Eurodam, rain, St. Petersburg

Snookums arranged to take a tour with an independent tour company. We normally don’t like tours, but Russia requires a $250 visa unless you are with a tour group and then you don’t need a visa. So, we signed up for a two-day St. Petersburg tour for $256 with http://st-petersburg-tours.ru/. (The ship was charging $400 for the same thing and took people in big buses. Our tour group was limited to 16 people.) Our tour guide was Olga and our driver was Leonodis. Olga’s English was excellent and she frequently used idioms and made jokes. She didn’t even have a heavy accent. She studied linguistics in college and teaches during the winter when there aren’t tourists.

It was raining most of the day but wasn’t too cold so we all managed to still have a decent time. We started at 7:45 with a city tour with a few photo stops in the rain, including St. Nicholas Cathedral. Then we took a hydrofoil to Peterhof. Peterhof was the summer palace of Peter the Great. During our 30-minute hydrofoil ride, we couldn’t see anything due to the rain so that was a bummer. We got to Peterhof and waited until 11 AM to see the fountains come to life. Even in the rain it was neat since Russian music played. We toured Fountain Park (Peterhof’s gardens) for about an hour and then we went to lunch.

Statue-petting

Peterhof

The gardens

The fountains

unch was at a restaurant and consisted of a tossed salad, borscht, two crepes that contained ground meat and a scoop of vanilla ice cream with strawberry sauce. There was also a plate of white and brown bread slices. We ate it all.

The group got back on the minibus and headed for Tsars’ Village. Then we had an inside tour of Catherine’s Palace with its famous room completely covered in amber (the “Amber Room” – no photos allowed). Snookums was in St. Petersburg around 20 years ago and visited Catherine’s Palace. At that time every tourist had to put handmade wool booties over his/her shoes in order to protect the marble inlaid floors. The wool booties were all different sizes and most of them had holes in them and barely stayed on the shoes. Russia has modernized and now every tourist is given disposable surgical booties to wear.

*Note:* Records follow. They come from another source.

Estimates, from a fitted model

For each compound: ML-estimated static dielectric constant ε_s; ML-estimated atomic volume [Å³]; ML-estimated formation enthalpy [eV/atom]; ML-estimated thermal conductivity [W/(m K)]; ML-estimated melting point T_m [K]
Ba3Ca2Ta4O15 is 35 13.9 -3.31 1.5 2000
Ge3N6Sm2 is 16 13.6 -0.84 6.5 1700
Gd2GeO5 is 13 14.1 -3.21 2.8 2100
CdO6S2Sr is 8 14.7 -1.93 1.5 1100
As2CsNdO7 is 10 16.9 -2.27 1.4 1400
Ta0.5Hf0.5N0.11O1.89 is 30 11.9 -3.27 2.5 2200
H6NNdO9S2 is 7.0 10.3 -1.55 0.9 640
Ba5Ta0.16Nb3.84O15 is 44 14.3 -3.21 1.4 1900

Outside Catherine's Palace

Catherine’s Palace is a Russian baroque-style structure built in the first part of the 18th century. It was rebuilt by Rastrelli and is now a showcase for period art, architecture and landscaping. It looked a lot like Versailles.

Inside Catherine's Palace

Squirrel, outside Catherine's Palace

After touring Catherine’s Palace we drove to St Isaac’s Cathedral and toured it. St. Isaac’s Cathedral is St. Petersburg’s most famous church and is one of the world’s largest domed structures. It is decorated with Russian mosaics.

By now Filbert and Snookums were getting kind of tired of touring fabulous palaces and churches but there was still one more to see today and it was the best of all. By now it had stopped raining which was perfect timing. The minibus pulled up to the Church of Our Savior on the Spilled Blood and everyone went “Wow”. When Snookums was last here, she bought a painting of this church since it was so beautiful and it hangs on her home office wall. At that time, her tour group only saw the outside of it. This time the tour group went inside, too, since it was renovated and open to the public in 1997.

St. Issac's Cathedral, interior

The Church of Our Savior on the Spilled Blood has a bunch of onion domes on it that are bright gold or striped. The inside is even more spectacular than the outside. It is modeled after Moscow’s distinctive St. Basil’s Cathedral and is a museum of Russian mosaics. After this we got back to the ship around 6:45. Traffic was exceptionally bad since the Russian president was in town and many streets were closed. It was a full, tiring and wet day but a good introduction to St. Petersburg.

Church of Our Savior on the Spilled Blood, exterior

Church of Our Savior on the Spilled Blood, interior

It was around 7:30 by the time we cleaned up a bit which was perfect timing for dinner. Gary and Charlotte were there and so was Roger. Margaret attended a ballet in St. Petersburg so she wasn’t at dinner. We were all very hungry and ate a lot.